Day 12: Watch a silent movie
September 14, 2010 § Leave a comment
I like to think of myself as a movie afficionado, yet the fact that I had never before watched a silent film had been making me feel uncomfortable with this self proclaimed title for quite some time now. I am certainly familiar with the history of motion pictures, and could tell you that the 1927 film The Jazz Singer was the first movie to have dialogue sequences. The advent of actual speaking in movies was a game changer for the industry, which is reflected wonderfully in Sunset Boulevard, a film noir from 1950 which is responsible for the famous quote “I am big, it’s the pictures that got small!”
I was able to find a movie on Netflix called Easy Street. It is from 1917 and featured the king of silent movies himself, the great Charlie Chaplin – who, by the way, rocked the “Hitler” mustache far before the top dog Nazi. In the movie, Chaplin plays a tramp who becomes reformed by a mission on the outskirts of a rough neighborhood. He answers a “Help Wanted” sign in front of a police station and quickly becomes an officer. He gets in numerous fights with the local toughs, and one giant thug in particular. At one point the guy bends a lamp post with his bare hands to frighten Chaplin with his strength, at which time Chaplin manages to jam his head into the lantern on top and knock him out with the gas inside. Later on in the movie, he takes the same guy out again by dumping a cast iron stove out of a window and onto his head.

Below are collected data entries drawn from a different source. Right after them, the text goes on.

Simulation summary

low-density a-InGaZnO4 (ρ = 4.75 g/cm³), Ga atom (bonded to 4 O at 1.80 to 1.87 Å), quenched sample no. 1, free of defects; HSE06 on r2SCAN geometries (remark: such values missed their lab check; a learned potential made the glass; the sign means little, as η is near 1); quadrupole interaction constant C_Q of the ⁷¹Ga nucleus -12.4 MHz
amorphous gallium zinc oxide with an atomic Ga:Zn ratio of 2:1, Ga atom (bonded to 5 O; 3.55 Å from the defect) at interstitial H (charge -1; as a hydroxyl; nearest metals Zn at 2.4 Å, Zn at 2.5 Å, Zn at 2.6 Å, Zn at 2.8 Å and Ga at 2.8 Å); LAK on r2SCAN geometries (remark: such values missed their lab check; a learned potential made the glass; metals trap two of the electrons, and in HSE06 such forms are almost never as stable as charge +1; includes a lasting rearrangement of the glass); quadrupole interaction constant C_Q of the ⁷¹Ga nucleus -16.8 MHz
amorphous form of Ga2O3, Ga atom (bonded to 5 O; 3.55 Å from the defect) at interstitial H (charge -1; as H on metal; nearest metals Ga at 1.5 Å, Ga at 2.3 Å, Ga at 3.0 Å, Ga at 3.4 Å and Ga at 3.5 Å); DFT (r2SCAN) (remark: such values missed their lab check; a learned potential made the glass; usually not the lowest form at this charge; includes a lasting rearrangement of the glass); quadrupole interaction constant C_Q of the ⁷¹Ga nucleus 20.2 MHz; η_Q 0.10
amorphous In-Ga-Zn-O (In:Ga:Zn = 1:3:2), Ga atom (bonded to 4 O; 3.69 Å from the defect) at an O vacancy holding one H (charge -1; as H on metal; the missing O was bonded to 3 Ga; nearest metals Ga at 1.4 Å, In at 2.1 Å, Zn at 2.4 Å, Ga at 3.3 Å and Ga at 3.4 Å); DFT (r2SCAN) (remark: such values missed their lab check; a learned potential made the glass; metals trap two of the electrons, and in HSE06 such forms are almost never as stable as charge +1; the sign means little, as η is near 1); quadrupole interaction constant C_Q of the ⁷¹Ga nucleus -9.8 MHz; η_Q 0.92
amorphous In-Ga-Zn-O (In:Ga:Zn = 3:1:2), Ga atom (bonded to 4 O at 1.80 to 1.90 Å), quenched sample no. 3, free of defects; r2SCAN with semicore states (remark: such values missed their lab check; a learned potential made the glass); quadrupole interaction constant C_Q of the ⁷¹Ga nucleus -17.8 MHz
amorphous indium gallium oxide with an atomic In:Ga ratio of 1:2, Ga atom (bonded to 4 O; 2.63 Å from the defect) at an O vacancy holding two H (charge 0; as two H on metals; the missing O was bonded to 1 In and 2 Ga; nearest metals Ga at 1.9 Å, In at 2.4 Å, In at 3.1 Å, Ga at 3.3 Å and Ga at 3.4 Å); HSE06 on r2SCAN geometries (remark: such values missed their lab check; a learned potential made the glass; includes a lasting rearrangement of the glass); quadrupole interaction constant C_Q of the ⁷¹Ga nucleus -11.1 MHz
amorphous gallium zinc oxide with an atomic Ga:Zn ratio of 5:1, Ga atom (bonded to 5 O; 3.11 Å from the defect) at an O vacancy holding one H (charge +1; as H on metal; the missing O was bonded to 3 Ga; nearest metals Ga at 2.0 Å, Ga at 2.4 Å, Ga at 2.5 Å, Ga at 3.1 Å and Zn at 3.5 Å); HSE06 on r2SCAN geometries (remark: such values missed their lab check; a learned potential made the glass); quadrupole interaction constant C_Q of the ⁷¹Ga nucleus -21.1 MHz
amorphous In-Ga-Zn-O (In:Ga:Zn = 2:1:1), Ga atom (bonded to 5 O at 1.85 to 1.97 Å), quenched sample no. 1, free of defects; r2SCAN with semicore states (remark: such values missed their lab check; a learned potential made the glass); quadrupole interaction constant C_Q of the ⁷¹Ga nucleus 8.0 MHz
amorphous In-Ga-Zn oxide (In:Ga:Zn = 1:4:1), Ga atom (bonded to 5 O at 1.86 to 2.28 Å), defect-free, quenched sample 1; HSE06 on r2SCAN geometries (remark: such values missed their lab check; a learned potential made the glass); quadrupole interaction constant C_Q of the ⁷¹Ga nucleus -10.0 MHz
amorphous In-Ga-Zn-O (In:Ga:Zn = 2:1:3), Ga atom (bonded to 5 O; to 4 O without the defect; 3.12 Å from the defect) at an O vacancy holding one H (charge +1; as H on metal; the missing O was bonded to 1 In and 2 Zn; nearest metals Zn at 2.0 Å, Zn at 2.2 Å, In at 2.5 Å, Zn at 3.0 Å and In at 3.1 Å); HSE06 on r2SCAN geometries (remark: such values missed their lab check; a learned potential made the glass); quadrupole interaction constant C_Q of the ⁷¹Ga nucleus 14.3 MHz
amorphous indium gallium oxide with an atomic In:Ga ratio of 1:1, Ga atom (bonded to 4 O; 3.56 Å from the defect) at interstitial H (charge -1; as a hydroxyl; nearest metals Ga at 2.4 Å, In at 2.6 Å, Ga at 2.9 Å, Ga at 3.0 Å and Ga at 3.1 Å); LAK on r2SCAN geometries (remark: such values missed their lab check; a learned potential made the glass; metals trap two of the electrons, and in HSE06 such forms are almost never as stable as charge +1; includes a lasting rearrangement of the glass); quadrupole interaction constant C_Q of the ⁷¹Ga nucleus 16.1 MHz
Calculated properties

| Compound | Space group | System | Functional | Remark | Result | lab value |
|---|---|---|---|---|---|---|
| (110) Ag2La3Zn surface | P4/mmm | slab thickness = 10.6 Å | r²SCAN+SOC | - | work function 2.87 eV | - |
| CoCu2Zr | Fmmm | - | EAM (force field) | doubtful: it relaxed to a cell whose proportions differ from the given one's by over 8% | shear modulus (Hill average) 24.84 GPa; Young's modulus (Hill average) 70.17 GPa; elastic constant C11 148.6 GPa; elastic constant C12 146.1 GPa; elastic constant C13 112.5 GPa; elastic constant C33 164.4 GPa | - |
| BaRhCu2 | R3m | neutral Rh vacancy, 32-atom cell, from the pure elements | GGA-PBEsol | - | formation energy 0.73 eV | - |
| AgAlSeSO8 | Cm | - | GGA-PBEsol | - | highest zone-centre vibration of the computed cell 1178 cm⁻¹ | - |
| Sc2Te | C2/m | - | DFT-LDA | - | density of states within about 0.4 eV of the Fermi level 1.047 states/eV per atom | - |
| AlB3In2P3Sb3 | P31m | - | BEEF-vdW | - | highest zone-centre vibration of the computed cell 636.9 cm⁻¹; energy of mixing from InBPSb and AlBPSb in the P3m1 structure -4.084 meV/atom | - |
| (311) fcc palladium surface | - | slab thickness = 3.5 Å | r2SCAN meta-GGA | - | density of states within about 0.2 eV of the Fermi level 1.940 states/eV per atom | - |
| CsF5Pb2 | I4/mmm | - | GGA-PBEsol | - | formation energy -2.41 eV per atom | - |
| chalcopyrite silver gallium selenide | - | Cd atom occupying an Ag lattice site, 1 out of 10 | GGA-PBEsol | - | substitution energy 0.08 eV | - |
| MoSi2 (molybdenum disilicide) | - | film with its surfaces parallel to the (101) planes, thickness ~12 Å, Ge replacing the outermost Si atoms | HSE06 hybrid DFT | - | theoretical band gap 0.00 eV | - |
| (110) PtS2SnTe2 surface | Imm2 | slab thickness = 10.8 Å | HSE06 hybrid DFT | - | theoretical band gap 0.62 eV | - |
| AlIn3N3P | P3m1 | C atom occupying a N lattice site (next to 1 Al), 1 out of 12 | r2SCAN meta-GGA | - | density of states within about 0.4 eV of the Fermi level 0.069 states/eV per atom | - |
| KMnF3 (potassium manganese fluoride) | - | film with its surfaces parallel to the (100) planes, thickness ~9 Å, H replacing the outermost F atoms | DFT-LDA | - | magnetic moment 1.00 μB per atom | - |
| sodalite-type tetracalcium trialuminate | - | Cu atom occupying a Ca lattice site, 1 out of 8 | HSE06 hybrid DFT | doubtful: it includes the strain energy of another functional's geometry | substitution energy 6.53 eV | - |
| AuPt4Zn10 | C2/m | neutral Au antisite on the Pt site (site 2 of 2), supercell of 45 atoms | r²SCAN+SOC | - | density of states within about 0.4 eV of the Fermi level 0.315 states/eV per atom | - |
| Mg2SnGe2O8 | C2/m | - | MACE-MPA-0+D3(BJ) (machine-learned potential) | - | formation energy -2.20 eV per atom | - |
| Ti2MoAu | P4/mmm | (110) surface, 11.3 Å film | WC | doubtful: it includes the strain energy of another functional's geometry | surface energy 2.09 J/m² | - |
| Al2GaN3 | P31m | C atom occupying a N lattice site (next to 2 Al and 2 Ga), 1 out of 18 | HSE06 hybrid DFT | - | theoretical widest gap near the Fermi level 2.784 eV; theoretical gap between filled and empty levels 1.104 eV; net spin moment of the cell 1 μB; largest spin moment on one atom 0.336 μB | Al2GaN3 (alloy, P63mc): band gap 4.87 eV (film, optical transmittance and reflectance) |
| O2SbZr2 | Fmmm | - | r2SCAN meta-GGA | - | theoretical band gap 0.00 eV | - |
| (11-20) CdCl6KSb surface | P312 | slab thickness = 10.3 Å | N12-SX | - | theoretical smallest direct gap 4.262 eV | - |
| La2Cd2PSbO2 | P4mm | Sn substituting for Sb, 1 in 4 | GGA-PBEsol | doubtful | theoretical widest gap near the Fermi level 0.424 eV | - |
| (110) Eu2H6Ru surface | Fm-3m | slab thickness = 7.8 Å | HSE06 hybrid DFT | - | electron affinity 2.04 eV | - |
| CsRbCdHgSb2 | P3m1 | neutral Rb vacancy, 24-atom cell | HSE06 hybrid DFT | doubtful | net spin moment of the cell 0.500 μB; largest spin moment on one atom 0.069 μB | - |
| Al3Sc4Ti | P4/mmm | - | rev-vdW-DF2 | - | density of states within about 0.4 eV of the Fermi level 0.789 states/eV per atom; spin polarisation near the Fermi level 7.06 %; largest spin moment on one atom 1.525 μB | - |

First-principles data

rhombohedral InGa2AlO6 (R3), neutral antisite Ga on the In sublattice, 40-atom supercell / HSE06@PBE / calculated widest gap near the Fermi level: 4.264 eV / calculated gap between filled and empty levels: 4.264 eV
O3-NaCoO2 / DFT-PBEsol / volume: 9.3 Å³/atom
monoclinic ordered Si0.25Ge0.75 (Cc) / GFN1-xTB (tight binding) / density of states within about 0.4 eV of the Fermi level: 0.175 states/eV per atom / energy of mixing from Si and Ge in the Ia-3 structure: -43.01 meV/atom
cubic Cr3Te (Fm-3m) / DFT (LDA) / density of states within about 0.2 eV of the Fermi level: 1.250 states/eV per atom / mean Fermi velocity: 2.521 10⁵ m/s / spin polarisation near the Fermi level: 43.61 % / largest spin moment on one atom: 1.375 μB
HfTi7Si8 (Pm), neutral Si vacancy (site 1 of 8), 32-atom cell, from the pure elements / DFT-r2SCAN / defect formation energy: 2.76 eV
rhombohedral Al2O3 (R-3) / DFT-PBE / lattice constant a: 4.850 Å / lattice constant c: 13.56 Å
LiInSe2 (Pna21), neutral In vacancy, 32-atom cell / DFT-PBEsol / calculated widest gap near the Fermi level: 1.242 eV / calculated gap between filled and empty levels: 0.085 eV; vs experimental value: undoped LiInSe2 (Pna21): band gap = 2.83 eV (298 K)
Mo2WSn6 (C222) / DFT-r2SCAN (remark: doubtful: the gap is so narrow that the bands may be inverted) / mean electron mass: 0.47 m_e
W2S3Se (P3m1), neutral Se vacancy, 24-atom cell / GFN1-xTB (tight binding) / calculated widest gap near the Fermi level: 0.316 eV / calculated gap between filled and empty levels: 0.316 eV
Sn4S3Se (Pm) / rev-vdW-DF2 / volume: 25.4 Å³/atom
trigonal GaAl2P3 (P3m1), (11-20)-oriented surface, t_film = 7.7 Å / DFT (LDA) / calculated smallest direct gap: 1.426 eV
orthorhombic TlI, 2D sheet, 1L nanosheet / rev-vdW-DF2 / cleavage energy: 0.31 J/m2
monoclinic GaAl5Sb6 (Pm), neutral Sb vacancy (site 6 of 6), 24-atom supercell, elemental reference states / PBE+D3 (remark: doubtful: it includes the strain energy of another functional's geometry) / defect formation energy: 3.27 eV
beta-HgS (F-43m), (110)-oriented surface, t_film = 4.2 Å / PBEsol+D3(BJ) / electron affinity: 4.03 eV
ordered CrBr2.5Cl0.5, 2D sheet / DFT-PBEsol (remark: doubtful: the cell and its end members may not have kept one structure) / energy of mixing from CrCl3 and CrBr3 as such sheets: 1.799 meV/atom
tetragonal Zr2CN (P4/nmm), neutral N vacancy, 32-atom supercell, elemental reference states / PET-MAD-S 1.6 (machine-learned potential) / defect formation energy: 3.49 eV
TiSTe, neutral Te vacancy in a sheet, supercell of 36 atoms at an in-plane biaxial strain of +3% / r2SCAN+D3(BJ)-ATM / density of states within about 0.4 eV of the Fermi level: 0.372 states/eV per atom / spin polarisation near the Fermi level: 35.31 % / net spin moment of the cell: 2.009 μB / largest spin moment on one atom: 0.248 μB
rhombohedral GeSi2N4 (R3m), C dopant on a N site (site 3 of 4), substitution level 1/16 / PBE+D3 (remark: doubtful: it includes the strain energy of another functional's geometry) / substitution energy: 3.60 eV
trigonal Ge3C (P3m1), (11-20)-oriented surface, t_film = 7.2 Å / DFT-PBEsol / mean distance to the nearest neighbour: 2.078 Å / distance between the film's outermost nuclei: 7.119 Å / shortest distance between two atoms: 1.891 Å
tetragonal ordered Hf0.5Ti0.5O2 (I-4m2) / DFT-HSE06 / calculated band gap: 3.65 eV; vs experimental value: Hf0.5Ti0.5O2 (orthorhombic, Pbcn): optical gap = 3.42 eV (nanostructure, nanocrystalline sputtered film, allowed indirect transition, optical transmission)
orthorhombic FeNiB2 (Pmc2_1) / DFT-PBE / density of states within about 0.4 eV of the Fermi level: 0.450 states/eV per atom
half-Heusler LiCdAs, (110)-oriented surface, t_film = 4.5 Å / DFT-PBEsol / ionization energy: 4.35 eV
orthorhombic Sb2Se3 (Pnma), 2D sheet, 4-layer stack / HSE06@PBE / ionization energy: 5.28 eV; vs experimental value: Sb2Se3 (orthorhombic, Pbnm setting, Pnma): ionisation energy = 5.13 eV ((100) face, XPS valence band edge and secondary electron cut-off)
InGaAl2S6 (Cm), (010) surface, 5.5 Å film / DFT-PBE (remark: doubtful: it includes the strain energy of another functional's geometry) / surface energy: 0.28 J/m2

To be completely honest, I was thoroughly entertained throughout the duration of this movie. It was really pretty violent, but the director redeemed himself in the eyes of his prudeish audience (not me, I mean the people of the early 1900’s) by not having any blood, and by making the victims miraculously live through what seemed to be serious physical trauma (such as the aforementioend cast iron stove incident). At one point there is even a scene in which the thugs kidnap a young woman and lock her in a room with this crazed drug addict who keeps shooting up a syringe full of some unidentified substance (heroin?).
More than once I found myself laughing out loud at Chaplin’s physical comedy, which was good enough to make me forget the lack of dialogue. He was a real riot. I walked around the living room trying to imitate his trademark shuffle, but Stephanie said I just looked constipated. I guess physical comedy isn’t my thing. However, I think I could get used to silent movies – or at least Charlie Chaplin.